The days spent in Houghton/Hancock were jam packed with exciting activities. The first day, after setting up our trailer in my aunt’s yard, we headed up to Ed’s cabin on Lake Superior for grilled steaks and a hike overlooking the lake. The next day, Ed, Susan, and I went mountain biking in the morning. Getting back on a trail after such a long time was a little intimidating at first, but I eventually found my groove. As we got back from biking, we noticed a swarm of bee’s leaving one of their hives. After tracking down their landing spot, Ed got out the chainsaw and cut a few small trees down to get to the swarm and move it into a new hive box. That night, we went on a hike up Mount Baldy and picked a few handfuls of wild blueberries before dinner at the picturesque, lakeside Fitzgerald’s Hotel & Restaurant. I couldn’t have asked for a better end to our already wonderful vacation.

So many bees!

Monday, it was back to work. Hancock had a nice local coffee shop, Cyberia, where we camped out in their loft during the day. Tuesday was our last full day in the UP and we spent that night in Houghton with Susan and Ed. We had a great time during our short visit and are glad we’ll have another opportunity to see more of the area when we return to backpack in Isle Royale.

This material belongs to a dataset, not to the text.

DFT-r2SCAN predicts that Ga4Al2As3Sb3 (P3m1) (-1.5% biaxial strain in the (0001) plane) has a volume of 25.3 Å3/atom. rVV10 gives C6H5BrN2 (P-1) a volume of 12.1 Å3/atom. EAM (force field) predicts that AuFe4Ta (F-43m, No. 216) has a volume of 13.1 Å3/atom. PET-OMAD-S (machine-learned potential) predicts that As2La2Pd (P63/mmc, No. 194) (+2% (0001) biaxial strain) has a volume of 24.8 Å3/atom. MACE-MPA-0 (machine-learned potential) predicts that GeHg2Te4 (I-4, No. 82) (-1% (100) biaxial strain) has a volume of 34.6 Å3/atom. DFT-PBEsol gives CoN (P63mc, No. 186) a volume of 9.3 Å3/atom. MS1 predicts that CrPt5 (P4/mmm, No. 123) (remark: doubtful) has a volume of 14.3 Å3/atom. DFT-PBEsol gives Fe3Co4Ga2 (P-3m1) a volume of 11.2 Å3/atom. CHGNet 0.3.0 (machine-learned potential) predicts that Cs2F6Re (P-3m1, No. 164) (+0.75% (0001) biaxial strain) has a volume of 20.5 Å3/atom. Experimentally, unstrained PbTiO3 (I4/m) has a volume of 14.65 Å³/atom (293 K, diffraction). DFT-PBEsol gives pre-perovskite PbTiO3 (I4/m) (-1.2% uniaxial strain along [001]) a volume of 14.5 Å3/atom. DFT-r2SCAN gives SSeSn6Te4 (Cm, No. 8) a volume of 31.1 Å3/atom. DFT-PBEsol gives InMgZr (P4/nmm, No. 129) a volume of 22.0 Å3/atom. DFT-PBEsol predicts that BeLi2Se4Sn (I-4, No. 82) (under an applied pressure of 1 GPa) has a volume of 22.2 Å3/atom. DFT-r2SCAN gives Ca2SnZn (Fm-3m, No. 225) a volume of 26.7 Å3/atom. DFT-PBEsol gives CuNi3Pt4 (P4/mmm, No. 123) (uniaxially strained by +3% along [001]) a volume of 13.1 Å3/atom. DFT-PBEsol predicts that CrHf3N6Zr2 (P2/m, No. 10) (uniaxially strained by -1% along [100]) has a volume of 11.0 Å3/atom. PET-MAD-S 1.6 (machine-learned potential) predicts that CoYZn4 (F-43m, No. 216) (under an applied pressure of 10 GPa) has a volume of 14.0 Å3/atom. MS-B86bl gives Al4AsGa2Sb5 (Pmm2, No. 25) a volume of 28.7 Å3/atom. LDA+U predicts that CuNiO2 (C2/m, No. 12) (parallel spin alignment) has a volume of 8.7 Å3/atom. Measurements on O3W (P21/c) find a volume of 13.22 Å³/atom (diffraction). DFT-PBEsol predicts that O3W (P6322, No. 182) has a volume of 11.9 Å3/atom. DFT-HSE06 gives Sn3Si (I-42d) a volume of 24.4 Å3/atom. SevenNet-l3i5 (machine-learned potential) predicts that Ni4Pd3Pt (I4/mmm, No. 139) (+3% (001) biaxial strain) has a volume of 13.5 Å3/atom. DFT-r2SCAN predicts that KLiSn4Cl10 (I422) (at 1.5 GPa) has a volume of 25.0 Å3/atom. DFT-PBEsol predicts that S8Ti7Zr (P-6m2, No. 187) has a volume of 14.7 Å3/atom. DFT-PBEsol gives Ag2HgGeSOTe2 (P1) a volume of 23.1 Å3/atom. DFT-PBEsol predicts that BiCu2F8Sr (P-1, No. 2) has a volume of 14.3 Å3/atom. DFT-PBEsol gives Ca4HgPb2 (R-3m) a volume of 31.1 Å3/atom. DFT-PBEsol gives BaS5Sr4 (I4/mmm, No. 139) a volume of 27.8 Å3/atom. As measured, CH4N2S (Pnma) at ambient pressure has a volume of 11.27 Å³/atom (diffraction). rVV10 predicts that thiourea (CH4N2S) (Pnma) (at 3 GPa) has a volume of 9.1 Å3/atom. DFT-r2SCAN predicts that AuBaP (I-4m2, No. 119) has a volume of 25.8 Å3/atom. PET-MAD-S 1.6 (machine-learned potential) predicts that PtTi5 (Cmmm, No. 65) (uniaxially strained by +3% along [010]) has a volume of 16.7 Å3/atom. DFT-PBEsol gives PdPtSi (P4/nmm, No. 129) a volume of 14.8 Å3/atom.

Wednesday afternoon, Liz and I packed up and drove to Duluth, MN. Our campground was situated on top of a ski resort, and, while it was closed for the summer, we rode an alpine coaster they built down the hillside.

Duluth Harbor

Early Saturday morning, we headed north to Voyageurs National Park. Our primary source of Nation Park research comes from “Your Guide to the National Parks” by Michael Joseph Oswald. For the most part it’s an excellent resource, with maps, recommended hikes, activities, and campground information. The book also offers “best and worst of” lists that offer guidance on the best parks for backpacking, beaches, biking, ect. One list, titled “Do Not Detour For”, should be revised though. The parks that make the cut (or don’t really) include Hot Springs, Biscayne, Cuyahoga Valley (sorry Ohio), Saguaro, Channel Islands, Lassen Volcanic, and, yes, Voyageurs.  While I can see an argument for Cuyahoga Valley and certainly Biscayne – I don’t for Voyageurs. Liz and I had a great time!

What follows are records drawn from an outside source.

Simulation summary

| Formula | System | Method | Result |
|---|---|---|---|
| gaseous VF3 | name: vanadium trifluoride | ωB97M-V//ωB97X-D3(BJ) | vanadium 3d content of the orbital vacated by vertical electron removal 79 %; fluorine 2p content of the orbital vacated by vertical electron removal 17 %; hole-orbital weight outside the occupied free-atom shells (vertical ionization) 4 %; hole-orbital RMS radius (vertical ionisation) 1.0 Å |
| gaseous V(O)Me2 | name: dimethyloxovanadium | ωB97M-V//ωB97X-D3(BJ) | vanadium 3d content of the orbital vacated by vertical electron removal 80 %; vanadium 4s content of the orbital vacated by vertical electron removal 9 %; carbon 2p content of the orbital vacated by vertical electron removal 5 %; hole-orbital RMS radius (vertical ionisation) 1.1 Å |
| gaseous VOBr2 | name: dibromooxovanadium | ωB97M-V//ωB97X-D3(BJ) | vanadium 3d content of the orbital vacated by vertical electron removal 78 %; bromine 4p content of the orbital vacated by vertical electron removal 9 %; vanadium 4s content of the orbital vacated by vertical electron removal 8 %; hole-orbital RMS radius (vertical ionisation) 1.2 Å |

DFT results

r²SCAN+D3(BJ)-ATM predicts that C4H6Cl10Ge4 [P-1] ([010] axis strained uniaxially by -0.5%) has a volume of 19.5 Å³ per atom.
In the lab, unstrained Cu3Ti2 (I4/mmm) shows a volume of 13.77 Å³/atom (diffraction). EAM (force field) predicts that Cu3Ti2 [I4/mmm] ((001) biaxial strain, ε = -1%) (remark: doubtful: it relaxed to a cell whose proportions differ from the given one's by over 8%) has a volume of 14.2 Å³ per atom.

| Compound | Space group | Theory | Remark | Calculated band-gap energy [eV] |
|---|---|---|---|---|
| LaNdRhIrO6 | #146 | HSE06 | 4f levels left out | 2.42 |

Formula & Space group & Case & Functional & Remark & Highest Γ-point phonon frequency [cm⁻¹] & measured \\
\hline
L12 ScIn3 & - & - & DFT (PBEsol) & without LO-TO splitting & 190 & - \\
KLaFeTaO6 & P4mm & - & MACE-MPA-0 (machine-learned potential) & not the ground state; without LO-TO splitting & 724 & - \\
cubic KRbInNaCl6 & No. 216 & - & PET-OMat-S (machine-learned potential) & without LO-TO splitting & 285 & - \\
hexagonal PbSe & No. 194 & - & SevenNet-0 (machine-learned potential) & without LO-TO splitting & 98 & - \\
Na2MoO4 & Cmcm & on the lattice of Na2CrO4 & PET-OMat-S (machine-learned potential) & without LO-TO splitting & 857 & unstrained Na2MoO4 (cubic spinel, Fd-3m): highest zone-centre phonon 888 cm⁻¹ (powder, 300 K, Raman spectroscopy) \\
hexagonal close-packed Pd & - & - & DFT (PBEsol) & without LO-TO splitting & 226 & - \\
L10 NiFe & P4/mmm & at 5 GPa & EAM (force field) & without LO-TO splitting & 538 & - \\
tetragonal HfZrN2 & No. 123 & (001) plane strained biaxially by +1% & SevenNet-l3i5 (machine-learned potential) & without LO-TO splitting & 488 & - \\
IrMo2Al & P4/mmm & - & PET-OMat-S (machine-learned potential) & without LO-TO splitting & 340 & - \\
cubic Cu4Br3Cl & No. 221 & - & PET-MAD-S 1.6 (machine-learned potential) & without LO-TO splitting & 163 & - \\
CaGe6N8 & Imm2 & - & PET-MAD-S 1.6 (machine-learned potential) & without LO-TO splitting & 900 & - \\
Pb3Hf3Al2C2 & P-4m2 & - & PET-OMat-S (machine-learned potential) & without LO-TO splitting & 591 & - \\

This view is worth detouring for

Saturday morning, we picked up a canoe from a local rustic resort and paddled 5 miles across the lake to Kabetogama Peninsula. From there, we backpacked back about a mile and setup our tent at another, smaller, lake on the peninsula. While canoeing we only saw a small handful of other boaters and, on the peninsula, we were only accompanied by wildlife – including a fawn and doe that wandering by our tent a few times. I’d highly recommend the park for anyone looking for nature and solitude. My only advice would be to come prepared for bugs while not on the lake – lots and lots of bugs. We were able to keep them at bay with a campfire we kept going throughout the day though.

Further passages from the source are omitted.